That title sounds way more horrible than it actually is. First of all, Lis and I don't actually have a baby right now. We have a bump that will grow into a baby in a few months. We know he's in there, and he's getting big fast, but he's not particularly demanding at the moment and this is worth keeping in mind. It's important to really relish in the experience of our precious last bit of time before baby becomes all.

Here's why I chose this topic. For the last few days I've had a tough time coming up with ideas for posts. At first, I thought I could attribute this to a bit of writer's block or changing weather, but the fact is that I've been very productive in other areas and haven't had much time to focus on the coming baby.

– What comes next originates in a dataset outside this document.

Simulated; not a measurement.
{"formula": "La4CuN", "space_group": "Pmmn", "property": "plasma frequency and Fermi velocity", "method": {"name": "r²SCAN", "program": "The DFT code and BoltzTraP2 26.3.1", "known_error": "In our tests on 28 metals, its plasma frequencies missed the measured ones by 13% in the median and were mostly too high, most of all in the magnets Fe and FeSn, at 1.7 and 2.6 times the measured."}, "notes": ["BoltzTraP2 interpolated the bands from 1800 irreducible k-points. The sums over the Fermi surface are at 300 K, without spin–orbit coupling. The plasma frequency is Drude's, unscreened. All electrons are taken to have one mean free path λ, which isn't calculated. Correlations that make electrons heavier are left out."], "values": {"plasma_frequency_eV": 2.57, "rms_fermi_velocity_1e5_m_per_s": 3.01, "resistivity_times_mean_free_path_1e-16_ohm_m2": 23.8, "lowest_plasma_frequency_eV": 2.25, "highest_plasma_frequency_eV": 2.94, "resistivity_times_mean_free_path_along_best_axis_1e-16_ohm_m2": 18.3, "resistivity_times_mean_free_path_along_worst_axis_1e-16_ohm_m2": 31.3}, "structure": {"origin_choice": 2, "cell": {"a": 5.395, "b": 9.527, "c": 6.938}, "sites": [["La", "2a", 0.25, 0.25, 0.144], ["La", "2b", 0.25, 0.75, 0.2035], ["La", "4e", 0.25, 0.5399, 0.6993], ["Cu", "2a", 0.25, 0.25, 0.5562], ["N", "2b", 0.25, 0.75, 0.8698]], "relaxed_in": "r²SCAN", "starting_structure": "a calculated one from the Alexandria database"}, "ground_state": {"method": "r²SCAN", "program": "dft", "energy_above_hull_meV_per_atom": 83, "magnetic_order": "none"}, "notes_on_the_results": {"notes": ["The plasma frequency is 2.94 eV along a, 2.47 along b and 2.25 along c, with a root mean square of 2.57. On their own k-mesh, these sums have 0.83 states per eV and atom at the Fermi level.", "The resistivity times λ is 18.3 × 10⁻¹⁶ Ω m² along a, 25.5 along b and 31.3 along c, with a harmonic mean of 23.8."]}, "run_times": {"this_property": ["r²SCAN single point with band energies, 10 runs (12 atoms, 120 k-points): from 12 s (bands at 52 k-points) to 51 s (bands at 900 k-points) on 16 vCPUs (AMD EPYC), summing to 5.2 min.", "BoltzTraP2, band interpolation and Boltzmann transport, 5 runs (12 atoms, 10 bands): from 2 s (52 irreducible k-points) to 18 s (1,800 irreducible k-points) on 4 vCPUs (Intel Xeon), summing to 31 s.", "Together these used 84 vCPU-minutes."]}}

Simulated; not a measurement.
{"formula": "Ni4BiSb12", "space_group": "Im-3", "property": "orbital make-up of the electronic states", "method": {"name": "r²SCAN, with Löwdin's projections of the states", "program": "our DFT code", "known_error": "In our tests on 61 crystals, our DFT code and VASP agreed within 0.05 eV on a centre and 1 point on a share nine times in ten, but another choice of orbitals often changes a share by 10 to 60% of itself, and typically moves a centre by 0.1 eV, or by 0.3 for an early metal's d and 0.7 for a metal's p."}, "notes": ["Our DFT code projects the states on free atoms' orbitals, made orthogonal by Löwdin's method, and our own script averages over energy, so counts and shares are approximate.", "A shell's centre is the mean energy of the middle 80% of its filled states, over all its element's atoms, and its marks are the means around their 10% and 90% points. Its count includes its share of the bonds, so a formally empty shell has one too.", "Energies are from the Fermi level, and states are counted down to −12 eV, or −17 for Bi 6s, Bi 6p, Sb 5s and Sb 5p. A shell may have gaps between its marks, so its centre is a mean and needn't be a level. Weight in a distant band can pull a mark far out, and the centre too.", "Densities of states are of both spins, and are converged to about 5%, except beside narrow peaks and in dips. Those at the Fermi level are averaged over about 0.1 eV, so beside a steep edge they take in its tail.", "The rest of the states lies in shells that aren't named, such as most elements' outer s, or in no orbital, as between the atoms. Most metals' empty p shells aren't projected on, so their neighbours' counts and shares take in part of that weight.", "These states are calculated without spin–orbit coupling, which would split Bi 6p and Sb 5p."], "structure": {"cell": {"a": 9.26}, "sites": [["Ni", "8c", 0.25, 0.25, 0.25], ["Bi", "2a", 0, 0, 0], ["Sb", "24g", 0, 0.1574, 0.3345]], "relaxed_in": "r²SCAN", "starting_structure": "a calculated one from the Alexandria database"}, "values": {"filled_shells": {"Ni 3d": {"electrons_per_atom": 8.9, "centre_eV": -2.56, "lower_mark_eV": -3.8, "upper_mark_eV": -1.6}, "Bi 6s": {"electrons_per_atom": 1.9, "centre_eV": -10.89, "lower_mark_eV": -12.9, "upper_mark_eV": -6.1}, "Bi 6p": {"electrons_per_atom": 3.0, "centre_eV": -2.74, "lower_mark_eV": -8.4, "upper_mark_eV": -0.3}, "Sb 5s": {"electrons_per_atom": 1.8, "centre_eV": -9.5, "lower_mark_eV": -12.0, "upper_mark_eV": -4.4}, "Sb 5p": {"electrons_per_atom": 3.3, "centre_eV": -3.5, "lower_mark_eV": -7.7, "upper_mark_eV": -1.1}}, "states_at_the_fermi_level_per_eV_per_atom": 0.58, "mean_states_per_eV_per_atom_in_ranges_from_the_fermi_level": {"−1.5 to 0 eV": 0.43, "−0.3 to 0 eV": 0.48, "0 to 0.3 eV": 0.66, "0 to 1.5 eV": 0.49}, "shares_at_the_fermi_level_percent": {"Sb 5p": 48, "Ni 3d": 26, "Bi 6p": 12, "Sb 5s": 10, "the rest": 5}, "states_at_the_fermi_level_per_eV_per_atom_of_its_element": {"Ni 3d": 0.64, "Bi 6s": 0.024, "Bi 6p": 1.17, "Sb 5s": 0.081, "Sb 5p": 0.39}}, "ground_state": {"method": "r²SCAN", "program": "our DFT code", "energy_above_hull_meV_per_atom": 81, "magnetic_order": "none"}, "notes_on_the_results": {"notes": ["Within 1.5 eV of the Fermi level the density of states, per eV and atom and averaged over about 0.1 eV, is highest (0.74) at the lower end of that range. Within 1.5 eV of the Fermi level it is lowest (0.15) at −1.00 eV."]}, "run_times": {"this_property": ["Our DFT code, r²SCAN single point with density of states (17 atoms, 6×6×6 k-mesh, 10×10×10 k-mesh for the density of states): 21 s on 16 vCPUs (AMD EPYC)."]}}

I think I've had problems formulating posts because I'm just super immersed in my other projects right now.

I realized last night that this was starting to make me feel guilty. I wasn't able to focus on the baby much, and I was worried that I wasn't feeling invested enough in the whole pregnancy process. Shouldn't my imagination be totally rapt with this new amazing creature we're bringing into the world? Shouldn't I be spending every waking hour pondering how adorable and magical the whole process of raising a child is going to be? I really don't want to become some under-dedicated, vaguely negligent parent who splits his mental life between what is and what could have been (ie. no kids). I definitely don't want to be some stereotypical distant, pipe-smoking, beslippered father who leaves all the parenting to the kid's beset and possibly besotted mother. I'm in this too, and I'm willing to put in the work.

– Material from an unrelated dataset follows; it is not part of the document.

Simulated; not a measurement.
{"formula": "Rb2CoFeS4", "space_group": "Fddd", "property": "band gap", "method": {"name": "HSE06, without phonons or spin–orbit coupling", "program": "dft", "known_error": "In our tests on 44 magnetic insulators of 3d metals, HSE06 missed the measured gap, mostly an edge of absorption, by 0.7 eV on average, and was usually too wide."}, "notes": ["The least direct gap is taken within one spin.", "HSE06's band edges were sought on its k-mesh, at points where the ground state's bands lie at or near their edges, and where its own levels pointed to a narrower gap. So a place that symmetry doesn't fix is usually taken from those bands, and is only rough.", "HSE06 can open a false gap in a magnetic chalcogenide, pnictide or intermetallic compound of V, Cr, Fe, Co or Ni that is really a metal, or make a real gap far too wide: in one of our tests three times the measured one.", "Coordinates of k are in the reciprocal axes of the conventional cell.", "The remaining notes are on the crystal's structure and ground state.", "Without a U, r²SCAN+rVV10 can turn an insulating sulfide or selenide with moments into a metal, as r²SCAN did GaV₄S₈ in our tests, though most such metals had no gap in HSE06 either.", "r²SCAN+rVV10 can give a metal moments that are too large, or that the real one lacks, and can choose the wrong order."], "caution": "The crystal's structure or ground state is in some doubt; see the notes after the results.", "values": {"band_gap_eV": 1.44, "gap_type": "indirect", "valence_top_at": "near k = (0.58, 0, 0.26)", "conduction_bottom_at": "Γ", "least_direct_gap_eV": 1.83, "least_direct_gap_at": "near k = (0.6, 0, 0)"}, "structure": {"origin_choice": 2, "cell": {"a": 5.402, "b": 13.082, "c": 23.124}, "sites": [["Rb", "16g", 0.125, 0.125, 0.447], ["Co", "8a", 0.125, 0.125, 0.125], ["Fe", "8b", 0.125, 0.125, 0.625], ["S", "32h", 0.1258, 0.2799, 0.9279]], "relaxed_in": "r²SCAN+rVV10", "starting_structure": "a calculated one from the Alexandria database"}, "ground_state": {"method": "r²SCAN+rVV10", "program": "dft", "energy_above_hull_meV_per_atom": 22, "band_gap_eV": 0.0, "magnetic_order": "ferrimagnetic", "kind_of_order_is_decided_in_this_method": false}, "notes_on_the_results": {"notes": ["Both edges belong to the majority spin.", "The structure was relaxed as a metal's, since r²SCAN+rVV10 leaves it no gap.", "The remaining notes are on the crystal's structure and ground state.", "The magnetic order is undecided, since the lowest states are too close to rank with confidence."]}, "run_times": {"this_property": ["HSE06 single point with band energies (16 atoms, 40 k-points, bands at 6 k-points, spin-polarised): 70 s on 32 vCPUs (AMD EPYC)."]}}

What I came to realize, though, is that there will be plenty of time to be a good parent when the time comes. It's false to expect that I "should" be and feel anything other than that which is right now. I would be more worried if we actually had a kid who was being neglected in any way, but that's not the case. It's good to feel invested, but it's also good to keep things honest.

Being a good parent, I believe, means meeting your own needs as well as the child's. It makes everyone more happy, respectful, and ultimately loving. There's such a  taboo these days surrounding parental self-care, and it's started to seep into the gestation period itself. It seems a lot of sources are demanding parents immediately cease their former lives as soon as they know a child is on its way. Such thoughts really only seem to serve the purpose of producing anxiety where none should exist. You feel what you feel. The baby's baking just fine, and it doesn't particularly care about me right now. I'm excited to see him, but it's impossible to keep excitement up 24/7. It just sounds exhausting, and I've got a lot to do. So does Lis, and there's nothing wrong with this for the moment.

So guilt begone! Today is going to be a day for me, and there's absolutely nothing I can see that's wrong with that. If you, too, are an expecting parent, don't forget that you're important and you deserve a little time and space for yourself. From what I gather, there will be plenty of time -- years! -- to have your life completely dominated by your kid. There's no need to falsely and prematurely impose such restrictions on yourself while things are getting ready.